◆ **WHAT TO PRODUCE**
Decide whether each statement agrees with the stimulus payment text, answering yes or no and quoting the words of the text that decide it: 1. A single filer needs income below $75,000 to get the full stimulus payment. 2. Under past packages, a married couple was completely phased out once they earned more than $150,000. 3. If the 2020 tax return has not been filed yet, the IRS will use the 2019 tax return.

◆ **TEXT EXCERPT**
This would include $1,400 per individual, plus children and adult dependents qualify this time as well. You must have income below $75,000 if you are a single filer or income below $150,000 if you file jointly with your spouse to get the full stimulus payment.
In past packages, the stimulus payment would phase out completely for a single filer who earned more than $100,000 or a married couple who earned more than $200,000. It was recently announced that the new package may have the phase out happen much faster, with single filers being completely phased out once they earn more than $80,000 and married couples phasing out once they earn more than $160,000.
The IRS will use whichever tax information is most up to date for you, which would be your 2019 tax return if you haven’t filed your 2020 tax return yet. This provides the context for deciding when to file your 2020 tax return.
Key planning point:
- If you find yourself close to the phase out levels listed above, you should be conscious of when you file your 2020 tax return.

◆ **EXTRACTED ENTRIES**
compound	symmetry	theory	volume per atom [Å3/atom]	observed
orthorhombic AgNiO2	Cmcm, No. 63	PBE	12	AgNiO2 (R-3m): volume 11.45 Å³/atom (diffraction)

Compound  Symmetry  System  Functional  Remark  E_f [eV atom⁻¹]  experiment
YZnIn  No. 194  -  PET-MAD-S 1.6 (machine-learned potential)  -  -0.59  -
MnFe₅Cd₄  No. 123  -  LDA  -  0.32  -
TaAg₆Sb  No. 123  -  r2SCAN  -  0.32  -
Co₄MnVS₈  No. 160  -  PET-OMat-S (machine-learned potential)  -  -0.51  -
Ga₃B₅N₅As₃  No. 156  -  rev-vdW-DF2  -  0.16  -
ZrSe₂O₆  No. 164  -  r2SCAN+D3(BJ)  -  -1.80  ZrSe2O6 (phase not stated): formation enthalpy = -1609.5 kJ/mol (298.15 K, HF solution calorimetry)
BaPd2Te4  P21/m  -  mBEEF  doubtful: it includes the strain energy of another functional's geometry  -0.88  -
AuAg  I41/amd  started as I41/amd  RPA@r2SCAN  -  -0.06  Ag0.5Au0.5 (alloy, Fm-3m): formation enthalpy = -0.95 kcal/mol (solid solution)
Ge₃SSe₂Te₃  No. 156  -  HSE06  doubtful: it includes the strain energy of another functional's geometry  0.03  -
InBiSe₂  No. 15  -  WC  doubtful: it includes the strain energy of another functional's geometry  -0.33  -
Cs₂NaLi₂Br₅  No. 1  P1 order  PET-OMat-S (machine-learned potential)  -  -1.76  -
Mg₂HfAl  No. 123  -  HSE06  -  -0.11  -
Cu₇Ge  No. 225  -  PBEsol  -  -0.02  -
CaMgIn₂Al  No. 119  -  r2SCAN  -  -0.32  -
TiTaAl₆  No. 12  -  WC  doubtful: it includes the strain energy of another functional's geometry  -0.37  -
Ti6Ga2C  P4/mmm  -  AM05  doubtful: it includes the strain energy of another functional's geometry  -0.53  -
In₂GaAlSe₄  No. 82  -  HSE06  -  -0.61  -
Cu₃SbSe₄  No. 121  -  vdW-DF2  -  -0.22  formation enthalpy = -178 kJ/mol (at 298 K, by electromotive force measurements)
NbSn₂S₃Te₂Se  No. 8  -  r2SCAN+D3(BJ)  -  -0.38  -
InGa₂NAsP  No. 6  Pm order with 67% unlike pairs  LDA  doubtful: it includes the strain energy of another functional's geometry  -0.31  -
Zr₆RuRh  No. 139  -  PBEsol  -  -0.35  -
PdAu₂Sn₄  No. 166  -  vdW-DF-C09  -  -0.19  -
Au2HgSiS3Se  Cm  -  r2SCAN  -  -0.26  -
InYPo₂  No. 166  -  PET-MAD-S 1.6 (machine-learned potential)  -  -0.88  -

◆ **ANSWER BELOW**
1. Yes: "You must have income below $75,000 if you are a single filer"
2. No: "the stimulus payment would phase out completely for a single filer who earned more than $100,000 or a married couple who earned more than $200,000"
3. Yes: "which would be your 2019 tax return if you haven’t filed your 2020 tax return yet"